Description Raoul Scarazzini 2017-05-17 15:34:28 UTC

Description of problem:

Overcloud deploy fails while trying to add a messaging node in a composable environment.
On the controller node the failure seems related to the cluster setup command:

Error: /sbin/pcs cluster setup --wait --name tripleo_cluster controller-0 controller-1 controller-2 messaging-0 messaging-1 messaging-2 galera-0 galera-1 galera-2 --token 10000 returned 1 instead of one of [0]
Error: /Stage[main]/Pacemaker::Corosync/Exec[Create Cluster tripleo_cluster]/returns: change from notrun to 0 failed: /sbin/pcs cluster setup --wait --name tripleo_cluster controller-0 controller-1 controller-2 messaging-0 messaging-1 messaging-2 galera-0 galera-1 galera-2 --token 10000 returned 1 instead of one of [0]

Looking at the nodes (sosreport will be attached) error is related to the messaging-1 node:

Error: /sbin/pcs status | grep -q 'partition with quorum' > /dev/null 2>&1 returned 1 instead of one of [0]
Error: /Stage[main]/Pacemaker::Corosync/Exec[wait-for-settle]/returns: change from notrun to 0 failed: /sbin/pcs status | grep -q 'partition with quorum' > /dev/null 2>&1 returned 1 instead of one of [0]

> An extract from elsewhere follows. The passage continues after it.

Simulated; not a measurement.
{"formula": "MnTe2O5", "space_group": "Pbcn", "property": "refractive index and optical absorption", "method": {"name": "r²SCAN+U by independent particles, moved to HSE06's gap, without excitons, local fields, phonons or spin–orbit coupling", "program": "dft", "known_error": "We have no test on magnets, and in our tests on 54 other crystals with direct gaps over 1.2 eV, it missed the refractive index measured below the gap by 3% on average."}, "notes": ["In a magnet one shift for all transitions is crude, and those within an ion's own shell, which colour many such crystals, are missing. If p, d or f levels of Te form a band edge, spin–orbit coupling mixes them, which can brighten a weak or forbidden transition, though not one that parity forbids, and can shrink the spread between polarisations.", "The onsets share the error of HSE06's gap. In our tests on eight chalcogenides of divalent manganese, HSE06 missed the measured gap by 0.3 eV on average, and was about 1 eV too narrow in the one oxide.", "Coordinates of k are in the reciprocal axes of the conventional cell.", "The remaining notes are on the crystal's structure and ground state.", "A real form can lie above another if it is made at high pressure or temperature. DFT can also misrank two forms, as r²SCAN puts rutile above anatase, and hcp Co above bcc.", "In our tests on oxides of divalent Mn or Ni, the gap in r²SCAN with a U was mostly too narrow, by up to 1.8 eV.", "r²SCAN+U can choose the wrong magnetic order, or give one to a crystal that really has none."], "structure": {"cell": {"a": 7.362, "b": 10.95, "c": 6.164}, "sites": [["Mn", "4c", 0, 0.0572, 0.25], ["Te", "8d", 0.1316, 0.3445, 0.0163], ["O", "4c", 0, 0.4347, 0.25], ["O", "8d", 0.1554, 0.0656, 0.5488], ["O", "8d", 0.1935, 0.2101, 0.1876]], "relaxed_in": "r²SCAN+U (U = 1.7 eV on Mn)", "starting_structure": "a measured one from the Crystallography Open Database"}, "values": {"refractive_index_at_long_wavelengths": 2.07, "electronic_permittivity": 4.29, "refractive_index_at_589_nm": 2.15, "refractive_index_at_589_nm_by_polarisation": {"along a": 2.14, "along b": 2.16, "along c": 2.16}, "birefringence_at_long_wavelengths": 0.026, "birefringence_at_589_nm": 0.022, "abbe_number": 18, "onset_of_direct_absorption_at_1_per_μm_eV": 3.21, "onset_above_band_gap_eV": 0.2, "onset_of_direct_absorption_at_10_per_μm_eV": 4.39, "direct_absorption_at_589_nm_per_μm": 0, "efficiency_of_an_ideal_solar_cell_0.5_μm_thick_by_direct_absorption_percent": 2.5}, "ground_state": {"method": "r²SCAN+U", "program": "dft", "energy_above_hull_meV_per_atom": 13, "magnetic_order": "antiferromagnetic"}, "notes_on_the_results": {"notes": ["Every transition is moved up by 0.83 eV, which makes the least direct gap 3.17 eV, as in HSE06. The band gap in HSE06 is 3.01 eV, and without phonons nothing is absorbed between the two.", "The transition across r²SCAN+U's least direct gap, at a point near k = (0.25, 0, 0.07), is weak: its Kane energy 2|p|²/m is 0.05 eV, as a mean over polarisations (0.12 along a, 0.00 along b and 0.02 along c). The first transition at that point whose mean Kane energy is 1 eV or more lies 1.36 eV higher.", "Some polarisation reaches 1 per μm at 3.18 eV, and at 3.44 eV all of them do, a spread of 0.26 eV. By axis, it is first reached at 3.18 eV along a, 3.44 eV along b and 3.24 eV along c.", "Up to 10 eV, the mean ε₂, smoothed, has a peak of 5.7 at 5.8 eV.", "Sunlight (AM1.5G) offers 1.8 mA/cm² above the band gap of 3.01 eV, of which a film 500 nm thick on a mirror, with no reflection at its front, absorbs 1.0 by direct transitions. With only the radiative loss of a perfect absorber with that gap, a film's efficiency would be 2.5%.", "The remaining notes are on the crystal's structure and ground state.", "Another structure of this formula, a measured one (COD 9009835) in space group P4_2/nbc, lies 10 meV per atom below the crystal."]}, "run_times": {"this_property": ["HSE06 single point with band energies (32 atoms, 18 k-points, bands at 2 k-points, spin-polarised): 62 s on 32 vCPUs (AMD EPYC).", "r²SCAN+U single point with independent-particle optics, 2 runs (32 atoms, 90 k-points, spin-polarised): 93 s (1 k-point for the optics, 67 empty bands) and 61 min (123 empty bands) on 16 vCPUs (AMD EPYC).", "Together these used 17 vCPU-hours."]}}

The pcsd call that fails is specifically this one:

::ffff:172.17.0.24 - - [17/May/2017:01:46:41 +0000] "GET /remote/cluster_destroy HTTP/1.1" 401 24 0.0181

this gives 401 and the entire deployment to fail.

Version-Release number of selected component (if applicable):

The tested puddle is 2017-05-09.2

How reproducible:

It's a race, so no specific tests are needed, just some continuous deployment on the same env.

Actual results:

Deploy fails.

Expected results:

Deploy succeed.

Additional info:

This race happened 1 time in a string of 20 consecutive deployments, so can be considered "rare".

Comment 1 Raoul Scarazzini 2017-05-17 16:39:11 UTC

Here the sosreports: http://file.rdu.redhat.com/~rscarazz/BZ1451842/

Comment 8 errata-xmlrpc 2017-12-13 21:28:17 UTC

Since the problem described in this bug report should be
resolved in a recent advisory, it has been closed with a
resolution of ERRATA.

For information on the advisory, and where to find the updated
files, follow the link below.

If the solution does not work for you, open a new bug report.

https://access.redhat.com/errata/RHEA-2017:3462